Organized group brutality appears when the individual becomes less important. If this is because of social ideology, or because of a religion that is in fact a social ideology, the effects are the same.
When these are discarded, the value of the individual re-appears.
Brutality, force, and violence don't simply appear, they are the bedrock of our society. Without force and without the willingness to make use of it, you are doomed. You can make up nice rules and pretty rights but some people will just ignore them. And there is nothing you can do about that besides forcing them to obey or jail them or kill them. So at first you become very powerful and then you make up nice and less violent rules and you enforce them with your power. The hard part is just using your power in a responsible way.
> When humanity is the ultimate authority and life is finite, rights become of paramount importance.
No, they don't. Sure, some people articulate this kind of reasoning, other people start from the same premise and get to nihilism and might makes right.
Of course, some people get from the idea of a divine law to rights, divinely ordained, having paramount importance, and others work from the same start to the idea that material success is a sign of divine selection, so whatever you do to succeed -- as long as it works -- is clearly divinely backed.
What I really think it is is that people's views on the importance of rights and people's religiosity or areligiosity are usually formed independently (though perhaps from some common influences), but the former will tend to get rationalized as a consequence of the latter, whether or not there is any real relationship.
In my estimation, some people have simply not followed this line of reasoning to the logical conclusion....
A person may conceive there is no god and set themselves up as god. Or they may simply substitute something else for a god. But at this point, they simply have puffed up something into something it is not or they don't take a realistic view of where and what they are.
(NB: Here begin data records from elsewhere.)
At the r2SCAN meta-GGA level, La4GeSe3 [I4/mmm, No. 139] shows a cell volume per atom of 29.2 Å^3/atom.

According to RPBE, orthorhombic DyBCO (001) has an O adsorption energy (RPBE) of 2.42 eV, an OH adsorption energy (RPBE) of 0.71 eV and a RPBE adsorption energy difference ΔE_O − ΔE_OH of 1.71 eV.

At the r2SCAN meta-GGA level, the (116) surface of TbNi2Ge2 (terbium nickel germanide) [I4/mmm, No. 139] (spin polarisation off) shows a vacuum work function of 4.06 eV.

According to a hydrogen-like model (on r2SCAN's band mass), Ca in an interstitial position in HgGa4Sb4Te [R3m, No. 160] (remark: a hydrogen-like estimate) has a defect donor level below the conduction band edge of 0.00 eV and a distance of the deepest charge transition level from the closer band edge of 0.01 eV.

According to HSE06 hybrid DFT, Ca4Ta6O19 (calcium tantalum oxide) [I23, No. 197] has a calculated smallest direct gap of 4.33 eV and a calculated electronic band gap E_g with SOC included of 4.34 eV.

At the r2SCAN meta-GGA level, La3Ni4Si4 (lanthanum nickel silicide) [Immm, No. 71] (remark: −2.35 eV on another face) shows an O adsorption energy (r2SCAN) of -2.084 eV.

At the r2SCAN+rVV10 level, ordered CdTe0.5S0.5 [Pna21, No. 33] shows a shear modulus of 15 GPa and a Young's modulus of 40 GPa.

According to DFT (PBEsol), TiSn2O4 (titanium tin oxide) [P42/mbc, No. 135] (compare: mixture) has a PBEsol equilibrium volume of 15.16 Å^3/atom and an E_f (PBEsol) of -2.089 eV atom⁻¹.

At the r2SCAN meta-GGA level, a dilute Co impurity in intermetallic Ta5Au [Cmmm, No. 65] shows a cobalt heat of solution of -0.35 eV, a solution energy of Co at the solubility limit of 0.15 eV and a Co-induced volume change per dopant atom of -4.9 Å3.

According to HSE06 hybrid DFT, AgHg2AlTe4 (silver mercury aluminum telluride) [I-42m, No. 121] has a calculated energy band gap of 0.92 eV.

According to G₀W₀@r2SCAN, Hg2Sb3Cl [C2/c, No. 15] (atoms: as cut) has a calculated E_g^QP (G₀W₀) of 1.11 eV.

At the r2SCAN meta-GGA level, YSGG garnet shows a calculated energy band gap of 4.38 eV.

According to HSE06 hybrid DFT, Cs2HfW3O12 (cesium hafnium tungsten oxide) [R-3m, No. 166] has a calculated energy band gap of 3.98 eV. Experiment gives CsHf0.5W1.5O6 (alloy, Fd-3m) a band gap of 3.5 eV (diffuse reflectance).

According to r2SCAN, against HSE06's band edges, Ga-site Hg in ZB gallium arsenide has a defect acceptor level above the valence band edge of 0.17 eV and a distance of the deepest charge transition level from the closer band edge of 0.17 eV.

According to PBE0, AuGe2Si21O48 [C2, No. 5] has a cell volume per atom of 13.4 Å^3/atom.

At the r2SCAN meta-GGA level, NbPtSi (niobium platinum silicide) [Pnma, No. 62] shows a calculated energy band gap of 0.00 eV.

Calculated properties

- NbTi$_{3}$LaN$_{5}$ (No. 59): DFT (r2SCAN) net magnetic moment μ 0.0 μB per atom
- AcYSe$_{3}$ (No. 63): r²SCAN+rVV10 ρ 6.41 g/cc, signed distance to the hull of all other phases (positive above) -7 meV atom⁻¹, energy of cohesion 5.57 eV per atom
- Ga$_{2}$Zn$_{2}$S$_{5}$ (No. 5): hybrid DFT (HSE06) calculated min. direct gap 3.37 eV
- Au$_{3}$Ca$_{2}$Sb (No. 25): DFT (r2SCAN) ρ 9.43 g/cc, signed distance to the hull of all other phases (positive above) 50 meV atom⁻¹, energy of cohesion 3.62 eV per atom, density of states at the Fermi level 0.35 per eV per atom
- Li$_{4}$BH$_{10}$N$_{3}$ (No. 199): a search for hops corrected in HSE06 (with a learned potential, which alone relaxed some or all structures) HSE06 hybrid-functional 3D percolation barrier for lithium vacancy hopping 0.40 eV
- monazite-type bismuth phosphate (No. 14): DFT (r2SCAN) E$_{ST}$ (electron) 0.55 eV, self-trapped electron level depth 1.90 eV, electron self-trapping energy at a metal or metalloid site 0.55 eV
- Al$_{4}$Ni$_{3}$Mn (110) surface (No. 123): DFT (r2SCAN) work function Φ 4.7 eV
- Mo$_{2}$ScN$_{4}$ (110) surface (No. 58): DFT (r2SCAN) surface energy per unit area 1.7 J m⁻²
First-principles data

formula	symmetry	theory	result
Mo2Pd9Zn	P4/mmm	r2SCAN	nearest-neighbour Mo–Pd distance 2.68 Å; shortest Pd–Pd distance 2.75 Å; nearest-neighbour Pd–Zn distance 2.75 Å
Zr2Ni9Cu	P4/mmm	r2SCAN	nearest-neighbour Ni–Cu distance 2.46 Å; shortest Ni–Ni distance 2.46 Å; nearest-neighbour Zr–Ni distance 2.60 Å
Cs3Pu(PO4)2	C2/m	r2SCAN	nearest-neighbour P–O distance 1.52 Å; nearest-neighbour Pu–O distance 2.35 Å; nearest-neighbour Cs–O distance 2.93 Å
BaGa2As2	P2/m	r2SCAN+rVV10	shortest Ga–Ga distance 2.40 Å; nearest-neighbour Ga–As distance 2.50 Å; nearest-neighbour Ba–As distance 3.19 Å
Tl2Fe(SO4)2·6H2O	P21/c	r2SCAN+U	nearest-neighbour H–O distance 0.98 Å; nearest-neighbour S–O distance 1.48 Å; nearest-neighbour Fe–O distance 2.07 Å; nearest-neighbour Tl–O distance 2.80 Å
C14H13N5O5	P-1	r2SCAN+rVV10	nearest-neighbour C–H distance 1.08 Å; nearest-neighbour H–N distance 1.08 Å; nearest-neighbour C–O distance 1.21 Å; nearest-neighbour O–N distance 1.23 Å; nearest-neighbour C–N distance 1.29 Å; shortest N–N distance 1.33 Å
K2NbF6	P42/mnm	r2SCAN	nearest-neighbour Nb–F distance 1.94 Å; nearest-neighbour K–F distance 2.57 Å
HfZn3	Pm-3m	r2SCAN	nearest-neighbour Hf–Zn distance 2.83 Å
RbYSnCl6	P312	r2SCAN+rVV10	nearest-neighbour Y–Cl distance 2.64 Å; nearest-neighbour Sn–Cl distance 2.83 Å; nearest-neighbour Rb–Cl distance 3.24 Å
Cu4GeP10	R3m	r2SCAN	shortest P–P distance 2.17 Å; nearest-neighbour Cu–P distance 2.21 Å; nearest-neighbour Ge–P distance 2.56 Å
Zr12AgZn3	P4/mmm	r2SCAN	nearest-neighbour Zr–Zn distance 3.06 Å; shortest Zr–Zr distance 3.06 Å; nearest-neighbour Zr–Ag distance 3.08 Å
SrCaZn2	Fm-3m	r2SCAN	nearest-neighbour Ca–Zn distance 3.27 Å; nearest-neighbour Sr–Zn distance 3.27 Å
BiPO4	Pmn21	r2SCAN	nearest-neighbour P–O distance 1.52 Å; nearest-neighbour Bi–O distance 2.27 Å
Mn4GeS8	R-3m	r2SCAN	nearest-neighbour Mn–S distance 2.38 Å; nearest-neighbour Ge–S distance 2.53 Å
Mg14MnFeO16	Pmmm	r2SCAN+U	nearest-neighbour Mg–O distance 2.05 Å; nearest-neighbour Fe–O distance 2.06 Å; nearest-neighbour Mn–O distance 2.12 Å
LaBi3Mn8O20	Pm	r2SCAN+U	nearest-neighbour Mn–O distance 1.86 Å; nearest-neighbour Bi–O distance 2.26 Å; nearest-neighbour La–O distance 2.42 Å
WIr2Zn	P4/mmm	r2SCAN	nearest-neighbour Ir–Zn distance 2.66 Å; nearest-neighbour W–Ir distance 2.70 Å
RbLaF4	P4/mmm	r2SCAN	nearest-neighbour La–F distance 2.44 Å; nearest-neighbour Rb–F distance 2.82 Å
Ca2HfRh5Si2	P4/mbm	r2SCAN	nearest-neighbour Rh–Si distance 2.38 Å; nearest-neighbour Hf–Rh distance 2.80 Å; nearest-neighbour Ca–Si distance 2.86 Å
LaBiO2Br2	P4mm	r2SCAN+rVV10	nearest-neighbour Bi–O distance 2.32 Å; nearest-neighbour La–O distance 2.40 Å; nearest-neighbour La–Br distance 3.19 Å; nearest-neighbour Bi–Br distance 3.28 Å
Li3(NH2)2I	Cmc21	r2SCAN	nearest-neighbour N–H distance 1.02 Å; nearest-neighbour Li–N distance 2.00 Å; nearest-neighbour Li–I distance 2.71 Å
Sc2CrInC	P4/mmm	r2SCAN	nearest-neighbour Cr–C distance 2.06 Å; nearest-neighbour Sc–C distance 2.27 Å; nearest-neighbour Sc–In distance 3.07 Å
La2MgIn2	P4/mbm	r2SCAN	shortest In–In distance 3.02 Å; nearest-neighbour Mg–In distance 3.08 Å; nearest-neighbour La–In distance 3.33 Å
LaAg3Cl6	R-3	r2SCAN+rVV10	nearest-neighbour Ag–Cl distance 2.66 Å; nearest-neighbour La–Cl distance 2.79 Å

But be that as it may, the idea that religion provides absolutes becomes rather laughable looking around at the dogmas and and sheer number of them.
I think rayiner just wanted to express that atheism and absolute moral values is a common combination of believes although they are quite incompatible.
How do you arrive at absolute moral values if they are not God-given? There are some very real limits like declaring murder a good thing which will just extinct your moral values pretty quickly but besides that? What is fundamentally wrong with killing people with green eyes?
What can you provably say you know? What is irrefutably beyond dispute and based on no suppositions whatsoever?
When has a god ever demonstrably actually ever given any sort of commandments?
So where are the absolutes hmmm?
What is fundamentally "wrong" with killing people that have green eyes? I don't know. What is fundamentally wrong with killing people who don't pray like you do?
When you have to ask questions like that, I think you have not followed the issue far enough.
> How do you arrive at absolute moral values if they are not God-given?
Its just as possible to assume moral axioms directly as to assume moral axioms prefaced with "God says". You can do this either for detailed rules, or for high-level rules from which detailed rules are derived by reason.
When humanity is the ultimate authority and life is finite, rights become of paramount importance. When we start to assume justice or reward in a life to come (or reward in the perfect communist state to come if we just make some sacrifices now...), or we assume a higher unfathomable plan behind every event, or when we start to think that the individual is less important than the congregation, human rights tend to go right out the window. A casual glance back through history seems to show this to be the case.